**READING TEXT**

Python Development Standards (Mark)
Python-specific standards following modern tooling and type-safe practices.
Goal
Guide Python development with modern tooling (UV, basedpyright, ruff) and consistent patterns. Ensure type-safe code with proper annotations, enforce Python 3.10+ syntax, and maintain documentation quality through Meadow Docstring Format (MDF).
When to Use This Skill
Use this skill when:
- •Writing or editing Python code (.py files)
- •Setting up a new Python project
- •Adding type annotations to existing code
- •Running Python type checkers or linters
- •Working with Python package management (UV)
- •Creating Python docstrings
- •Refactoring Python code for type safety
- •Writing Python scripts or CLI tools
Do NOT use this skill when:
- •Working with other programming languages
- •The project uses older Python (< 3.10) without migration plans
- •The codebase has existing patterns that explicitly override these standards
- •Project already uses poetry/pipenv with no intent to migrate
- •One-off throwaway scripts without type checking requirements
Process
Step 1: Identify Project Context
Check the existing project structure:
# Check what the project uses ls pyproject.toml # UV/poetry/pipenv ls poetry.lock # Poetry ls Pipfile # Pipenv ls requirements.txt # pip ls .python-version # Python version
- •Identify Python version target (default to 3.10+)

**TASK DIRECTIONS**
According to the Python standards above, which format is used to maintain documentation quality?

**DATASET EXTRACT**

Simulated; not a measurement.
{"formula": "LaMn6Al6", "space_group": "Imm2", "property": "magnetic ground state among collinear orders", "method": {"name": "r²SCAN", "program": "dft", "known_error": "On metals of V to Ni other than oxides and halides in our tests, it told rightly whether a magnet has a net moment or is an antiferromagnet in 82 of 96, made strong magnets' net moments 14% too large on average, and gave moments to 13 of 22 that have no magnetic order. Its competing phases and elements may have used any of our builds. Put on one zero, their energies agreed within 0.13 meV per atom in nine of ten, but about one magnetic run in fifty ended in another state."}, "notes": ["The moments are spins alone, and a site's is that within a sphere whose radius is about 0.4 of its atom's shortest bond.", "A label such as Mn1 counts that element's sites, in the structure's order.", "Plain r²SCAN's moments in the antiferromagnetic metals that we tested were about right where the measured ones are large, but 1 to 2 μB too high where those are about 2 μB or less. Plain r²SCAN also gives moments, small or large, to many metals that have no magnetic order.", "r²SCAN's large moments on Mn made several metals' volumes over 5% too large in our tests."], "caution": "Some of these results are doubtful; see the notes after them.", "values": {"magnetic_order": "antiferromagnetic", "kind_of_order_is_decided_in_this_method": true, "net_moment_μB_per_formula_unit": 0.0, "site_moments_μB": {"La": [0.08, -0.08], "Mn1": [3.33, -3.33], "Mn2": [3.29, -3.29], "Al1": [0.05, -0.05], "Al3": [0.06, -0.06], "Al2": [0.04, -0.04]}, "list_of_orders": [{"order": "the ground state's order (spins opposed in all of the Mn2–Mn2 pairs at 2.65 Å, half of the Mn1–Mn2 pairs at 2.67 Å, none of the Mn1–Mn1 pairs at 4.02 Å and none of the Mn2–Mn2 pairs at 4.49 Å)", "energy_meV_per_magnetic_atom": -82}, {"order": "spins opposed in all of the Mn2–Mn2 pairs at 2.65 Å, half of the Mn1–Mn2 pairs at 2.67 Å, none of the Mn1–Mn1 pairs at 4.02 Å and all of the Mn2–Mn2 pairs at 4.49 Å", "energy_meV_per_magnetic_atom": -77}, {"order": "spins opposed in all of the Mn2–Mn2 pairs at 2.65 Å, half of the Mn1–Mn2 pairs at 2.67 Å, all of the Mn1–Mn1 pairs at 4.02 Å and none of the Mn2–Mn2 pairs at 4.49 Å", "energy_meV_per_magnetic_atom": -73}, {"order": "parallel spins", "energy_meV_per_magnetic_atom": 0}]}, "structure": {"cell": {"a": 8.929, "b": 9.143, "c": 5.202}, "sites": [["La", "2a", 0, 0, 0], ["Mn", "4c", 0.2357, 0, 0.4931], ["Mn", "8e", 0.2485, 0.2547, 0.7626], ["Al", "4c", 0.3476, 0, 0.971], ["Al", "4d", 0, 0.2076, 0.5121], ["Al", "4d", 0, 0.3542, 0.031]], "relaxed_in": "r²SCAN", "starting_structure": "a guess, made by putting other elements into a known structure and scaling its cell"}, "ground_state": {"method": "r²SCAN", "program": "dft", "energy_above_hull_meV_per_atom": 53}, "notes_on_the_results": {"notes": ["By their coarse meshes of k-points, the list's energies can be several meV off.", "The crystal's relaxation began in space group Immm with 13 atoms in the primitive cell, and didn't keep that symmetry.", "Spins are opposed in all of the Mn1–Mn2 pairs at 2.55 Å and in all of the Mn2–Mn2 pairs at 2.60 Å. The spins form (001) layers 1.2 to 1.4 Å apart, two up and two down.", "This is the lowest state found from 17 collinear starts. The list's distances and energies, per Mn, are from rougher runs with fewer k-points, on the structure relaxed from parallel spins. With the two compared states relaxed and with the full k-points, this state lies 145 meV per Mn below parallel spins. The list leaves out further states, from −58 up."]}}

**SOLVED PROBLEM**
Meadow Docstring Format (MDF).